From 80acfeebe7e7c21c113f24dbbb4d6ba9e34971b5 Mon Sep 17 00:00:00 2001
From: Lenz Fiedler <l.fiedler@hzdr.de>
Date: Mon, 9 Dec 2024 14:04:47 +0100
Subject: [PATCH 37/51] Added documentation

---
 doc/src/compute_gaussian_grid_local.rst | 99 +++++++++++++++++++++++++
 doc/src/compute_sna_atom.rst            |  9 ++-
 2 files changed, 107 insertions(+), 1 deletion(-)
 create mode 100644 doc/src/compute_gaussian_grid_local.rst

diff --git a/doc/src/compute_gaussian_grid_local.rst b/doc/src/compute_gaussian_grid_local.rst
new file mode 100644
index 0000000000..24f41586d1
--- /dev/null
+++ b/doc/src/compute_gaussian_grid_local.rst
@@ -0,0 +1,99 @@
+.. index:: compute sna/atom
+.. index:: compute snad/atom
+.. index:: compute snav/atom
+.. index:: compute snap
+.. index:: compute sna/grid
+.. index:: compute sna/grid/local
+
+
+compute gaussian/grid/local command
+===================================
+
+compute gaussian/grid/local/kk command
+======================================
+
+Syntax
+""""""

> WHAT TO PRODUCE:
Answer these from the patch text:
1. On what date was the patch numbered 37/51 sent, according to its "Date:" line?
2. How many lines does the patch insert in total, and how many does it delete?
3. Which compute command is named in the last "index::" line?

> STORED DATA:
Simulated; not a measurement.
{"formula": "Cs3PdF6", "space_group": "P4/mnc", "property": "band gap", "method": {"name": "HSE06, without phonons or spin–orbit coupling", "program": "dft", "known_error": "In our one test on a magnet of a 4d or 5d metal HSE06's gap was about 2 eV wider than the measured one, and in 44 magnetic insulators of 3d metals it missed by 0.7 eV on average."}, "notes": ["Whether the gap is direct is judged in the zone of the magnetic cell, which is twice as large as the crystal's primitive cell and folds its bands.", "Excitations within a partly filled d shell can absorb light far below this gap.", "The remaining notes are on the crystal's structure and ground state.", "r²SCAN can choose the wrong magnetic order, or give one to a crystal that really has none."], "caution": "The crystal's structure or ground state is in some doubt; see the notes after the results.", "structure": {"cell": {"a": 6.526, "c": 10.14}, "sites": [["Cs", "2a", 0, 0, 0], ["Cs", "4d", 0, 0.5, 0.25], ["Pd", "2b", 0, 0, 0.5], ["F", "4e", 0, 0, 0.2821], ["F", "8h", 0.2265, 0.3744, 0]], "relaxed_in": "r²SCAN", "starting_structure": "a calculated one from the Alexandria database"}, "values": {"band_gap_eV": 2.92, "gap_type": "indirect", "least_direct_gap_eV": 2.95, "sizes_of_the_largest_moments_within_atomic_spheres_μB": {"Pd": 0.61, "F": 0.12}}, "ground_state": {"method": "r²SCAN", "program": "dft", "energy_above_hull_meV_per_atom": 21, "band_gap_eV": 1.17, "magnetic_order": "antiferromagnetic"}, "notes_on_the_results": {"notes": ["The remaining notes are on the crystal's structure and ground state.", "Learned potentials relaxed some other structures of this formula and put them higher, and DFT didn't calculate them, so one may still be lower."]}, "run_times": {"this_property": ["HSE06 single point with band energies (40 atoms, 16 k-points, bands at 3 k-points, spin-polarised): 1.8 min on 32 vCPUs (Intel Xeon)."]}}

> ANSWER SPACE:
1. Mon, 9 Dec 2024
2. 107 insertions and 1 deletion
3. compute sna/grid/local